Task instructions -
Using the bear stories text below, give short answers to these questions:
(a) At what time of day did the travelers enter Sequoia National Park?
(b) What did the narrator trade for Seth's flashlight?
(c) What did the thing in the bear's mouth kind of look like?

Let’s get right into the bear stories
(But I understand if you’re here just for the pictures)
Let it be known, I have a fear of wild bears.
We entered Sequoia National Park at sunset. 15-feet in, cars stopped to watch a bear up a tree. That wasn’t so bad, the further up the tree he was, the cuter he looked 🙂
An hour drive later, we arrived at our campground. It was pitch dark. I had no idea what the surroundings really looked like. On top of that, I misplaced my flashlight somewhere between Arizona and here. All I had was a small lantern.
As we unpacked the car, a neighboring camper shouted “BEAR! BEAR!” I froze. I could not see a thing. I did not even know how close or far away that person and their camp was because we got there in the dark. After getting major stress knots in my shoulders, I opted to stay in the minivan for a while setting up the air mattress and bedding. I was so freaked out, I decided to go to bed and stay in the car for the rest of the night. Seth sat by the fire by himself. The bear activity did not faze him in the least.
The next day was lovely! No bears for the MOST part. Until it got dark. I traded my lantern for Seth’s flashlight and kept my eyes and ears peeled. At that point I knew the terrain around us. Our campsite was on the edge of the campground. Behind us was a hill with rocks and trees and nothing but wilderness in the distance. I could imagine bears coming out from that area – little did I know I was kind of right.
It was late. Most of us in the campground had already eaten and began to settle by our fires. Our backs were to the hill behind us, we faced some of our neighbors as we sat watching our fire. Every minute or so, I popped out my flashlight and pointed it at a sound that came from somewhere around us.
I heard the smallest sound of a twig breaking behind me. I turned to my right, switched on and pointed my flashlight in one fluid motion. 10-feet behind us was a healthy-size black bear sauntering across the back of our camp. Before I knew it, my body jerked up to a standing position. Seth mirrored me in a millisecond. I whispered, “Bear. There’s a bear here.” I followed the bear with my light while making my way to the car. Even though he did not seem interested in us, I was not comfortable being so close to a wild bear. Seth grabbed the flashlight from me as I went inside. He shouted, “Bear!” for our neighbors to hear and made noise to scare him off. He watched the bear continue to casually walk from left to right, then up the hill. I got out after he left. One of our neighbors came over to ask about where the bear was.
Seth got a better look at him than I and said he had something in his mouth. It was a light in color and kind of looked like a loaf of bread. I pointed the flashlight to where Seth said the bear went. As I scanned the hill, Seth spotted the bear between two trees. He was sitting facing us. His eyes were like two white laser beams as they reflected our flashlight. We stood there for a moment in awe of this creature who was looking right back at us. It felt amazing and creepy. The bear broke our odd staring contest to eat the thing he carried up there in his mouth.
I kept my light on him. Occasionally, he glanced up at me. Our neighbors to the side kept their light on him, too. After a couple of minutes, the bear turned and took his final bow for us who were watching this bear show. And he made his way up the hill, out of sight.

Dataset section -
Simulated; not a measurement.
{"formula": "Er5Sb3", "space_group": "P6_3/mcm", "property": "Bader charges", "method": {"name": "r²SCAN+rVV10, with Bader's analysis of the density", "program": "our DFT code", "known_error": "In our tests on ten compounds of lanthanides with 4f in the core, our DFT code's charge on the lanthanide was 0.03 to 0.08 e higher than VASP's, and no other element's differed by more."}, "notes": ["A Bader charge is not an oxidation state: in a salt it's usually smaller, and in an alloy it also counts how the atoms share the space.", "Our own script averages the atoms' charges, and gives any maximum of the density on a bond between two like atoms of a non-metal or metalloid to those atoms.", "Electrons between the atoms, as in an electride, count as an atom's unless the density has a maximum there.", "The values leave out spin–orbit coupling.", "The remaining notes are on the crystal's structure and ground state.", "Er is calculated as trivalent, with its 4f electrons held in the core, so their moment and levels are left out. Its PAW file is pslibrary's, regenerated with an added f projector that was set by agreement with VASP.", "The ground state's values with spin–orbit coupling are our DFT code's without it, plus the changes that VASP finds in r²SCAN, since our DFT code can't add it with our PAW files that hold 4f electrons in the core."], "caution": "The crystal's structure or ground state is in some doubt; see the notes after the results.", "structure": {"cell": {"a": 8.823, "c": 6.177}, "sites": [["Er", "4d", "1/3", "2/3", 0], ["Er", "6g", 0.2471, 0, 0.25], ["Sb", "6g", 0.6118, 0, 0.25]], "relaxed_in": "r²SCAN+rVV10", "starting_structure": "a calculated one from the Materials Project"}, "values": {"mean_charges_e": {"Er": 1.18, "Sb": -1.96}, "mean_basin_volumes_Å3": {"Er": 20.0, "Sb": 36.1}}, "ground_state": {"method": "r²SCAN+rVV10", "program": "our DFT code", "energy_above_hull_meV_per_atom": 0, "magnetic_order_without_4f_moments": "ferromagnetic", "kind_of_order_is_decided_in_this_method": false}, "notes_on_the_results": {"notes": ["The remaining notes are on the crystal's structure and ground state.", "The magnetic order is undecided, since a rougher run with opposed spins, which are slight within the atomic spheres, ended near or below parallel spins and wasn't followed up. DFT often gives a metal weak moments, outside its 4f shells, that the real one lacks, so this one's may not be real."]}, "run_times": {"this_property": ["Our DFT code, r²SCAN+rVV10 single point with Bader charges (16 atoms, 288 k-points, spin-polarised): 59 s on 16 vCPUs (AMD EPYC)."]}}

Expected answer -
(a) At sunset
(b) A lantern
(c) A loaf of bread